**What you should do**. From the entries below, gather every line containing the string "pressurized".

**Material shown**.
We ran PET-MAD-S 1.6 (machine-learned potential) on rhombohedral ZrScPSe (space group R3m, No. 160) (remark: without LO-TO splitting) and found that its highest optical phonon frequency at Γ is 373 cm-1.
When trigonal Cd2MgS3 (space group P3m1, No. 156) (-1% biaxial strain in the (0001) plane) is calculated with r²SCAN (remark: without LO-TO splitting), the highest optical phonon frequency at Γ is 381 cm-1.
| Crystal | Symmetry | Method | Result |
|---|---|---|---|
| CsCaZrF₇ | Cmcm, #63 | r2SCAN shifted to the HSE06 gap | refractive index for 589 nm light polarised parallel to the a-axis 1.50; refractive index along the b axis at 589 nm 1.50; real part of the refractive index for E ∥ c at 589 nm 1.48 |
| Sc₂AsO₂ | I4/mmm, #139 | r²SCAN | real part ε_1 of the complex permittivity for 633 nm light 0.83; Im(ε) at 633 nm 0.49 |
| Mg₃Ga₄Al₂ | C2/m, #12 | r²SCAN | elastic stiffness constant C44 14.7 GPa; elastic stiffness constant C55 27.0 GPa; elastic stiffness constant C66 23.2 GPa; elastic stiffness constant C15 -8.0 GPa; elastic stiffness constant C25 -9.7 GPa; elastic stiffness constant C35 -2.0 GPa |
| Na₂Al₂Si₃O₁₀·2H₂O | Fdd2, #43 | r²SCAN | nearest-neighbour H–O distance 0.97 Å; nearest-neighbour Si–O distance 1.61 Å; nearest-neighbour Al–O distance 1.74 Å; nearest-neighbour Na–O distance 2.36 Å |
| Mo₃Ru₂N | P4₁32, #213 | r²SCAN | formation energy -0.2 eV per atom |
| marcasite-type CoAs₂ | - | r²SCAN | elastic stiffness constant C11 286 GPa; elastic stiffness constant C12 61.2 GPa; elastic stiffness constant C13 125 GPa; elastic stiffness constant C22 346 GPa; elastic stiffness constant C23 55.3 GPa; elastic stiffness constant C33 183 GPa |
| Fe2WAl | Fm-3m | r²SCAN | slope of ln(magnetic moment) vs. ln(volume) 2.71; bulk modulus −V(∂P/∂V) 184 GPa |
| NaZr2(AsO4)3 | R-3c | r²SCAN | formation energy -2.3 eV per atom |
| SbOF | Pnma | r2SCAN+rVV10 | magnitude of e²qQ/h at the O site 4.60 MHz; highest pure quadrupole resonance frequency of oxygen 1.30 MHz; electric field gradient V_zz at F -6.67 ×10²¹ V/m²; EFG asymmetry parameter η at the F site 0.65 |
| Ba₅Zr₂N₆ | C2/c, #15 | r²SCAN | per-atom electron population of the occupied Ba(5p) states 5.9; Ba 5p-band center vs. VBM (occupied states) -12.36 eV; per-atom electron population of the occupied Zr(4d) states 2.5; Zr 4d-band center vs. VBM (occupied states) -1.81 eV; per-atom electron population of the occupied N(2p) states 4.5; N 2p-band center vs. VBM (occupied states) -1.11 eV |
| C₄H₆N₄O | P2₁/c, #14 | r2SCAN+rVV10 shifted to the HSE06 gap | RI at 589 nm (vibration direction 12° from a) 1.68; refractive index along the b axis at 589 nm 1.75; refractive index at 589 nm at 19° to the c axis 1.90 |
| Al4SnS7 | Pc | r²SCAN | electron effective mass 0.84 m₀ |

...

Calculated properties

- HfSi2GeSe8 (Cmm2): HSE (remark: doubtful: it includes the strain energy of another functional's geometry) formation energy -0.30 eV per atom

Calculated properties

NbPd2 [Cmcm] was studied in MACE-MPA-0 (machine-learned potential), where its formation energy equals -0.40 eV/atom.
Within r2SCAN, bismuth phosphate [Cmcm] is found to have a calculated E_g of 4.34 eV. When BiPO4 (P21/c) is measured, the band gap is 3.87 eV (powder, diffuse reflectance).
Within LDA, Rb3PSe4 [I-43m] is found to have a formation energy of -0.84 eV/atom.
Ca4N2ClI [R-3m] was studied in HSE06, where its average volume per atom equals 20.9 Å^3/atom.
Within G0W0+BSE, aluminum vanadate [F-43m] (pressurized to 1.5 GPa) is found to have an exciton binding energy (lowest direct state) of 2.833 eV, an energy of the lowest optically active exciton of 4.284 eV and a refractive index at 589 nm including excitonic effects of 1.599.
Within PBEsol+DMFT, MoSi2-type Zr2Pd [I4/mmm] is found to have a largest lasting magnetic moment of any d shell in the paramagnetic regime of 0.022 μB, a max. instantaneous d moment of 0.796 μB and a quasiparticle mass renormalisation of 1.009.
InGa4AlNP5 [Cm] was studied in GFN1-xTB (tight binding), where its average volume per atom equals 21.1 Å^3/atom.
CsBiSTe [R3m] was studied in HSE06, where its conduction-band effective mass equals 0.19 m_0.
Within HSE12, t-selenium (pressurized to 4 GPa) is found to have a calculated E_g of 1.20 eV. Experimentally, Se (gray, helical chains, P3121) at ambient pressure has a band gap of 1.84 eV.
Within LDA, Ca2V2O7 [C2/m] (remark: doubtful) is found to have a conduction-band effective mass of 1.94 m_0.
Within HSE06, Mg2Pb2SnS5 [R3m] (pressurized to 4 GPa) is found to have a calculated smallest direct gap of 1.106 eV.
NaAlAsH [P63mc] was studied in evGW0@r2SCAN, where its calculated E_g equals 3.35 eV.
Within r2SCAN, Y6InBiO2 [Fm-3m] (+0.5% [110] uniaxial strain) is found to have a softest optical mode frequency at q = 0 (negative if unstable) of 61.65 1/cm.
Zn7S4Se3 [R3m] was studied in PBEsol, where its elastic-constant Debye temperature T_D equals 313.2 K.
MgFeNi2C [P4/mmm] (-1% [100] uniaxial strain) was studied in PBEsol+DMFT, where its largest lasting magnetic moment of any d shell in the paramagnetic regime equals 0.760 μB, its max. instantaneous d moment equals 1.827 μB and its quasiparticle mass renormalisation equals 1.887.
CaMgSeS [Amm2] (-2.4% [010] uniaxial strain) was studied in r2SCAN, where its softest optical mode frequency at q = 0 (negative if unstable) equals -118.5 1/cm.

**Solution to this task**.
Within G0W0+BSE, aluminum vanadate [F-43m] (pressurized to 1.5 GPa) is found to have an exciton binding energy (lowest direct state) of 2.833 eV, an energy of the lowest optically active exciton of 4.284 eV and a refractive index at 589 nm including excitonic effects of 1.599.
Within HSE12, t-selenium (pressurized to 4 GPa) is found to have a calculated E_g of 1.20 eV. Experimentally, Se (gray, helical chains, P3121) at ambient pressure has a band gap of 1.84 eV.
Within HSE06, Mg2Pb2SnS5 [R3m] (pressurized to 4 GPa) is found to have a calculated smallest direct gap of 1.106 eV.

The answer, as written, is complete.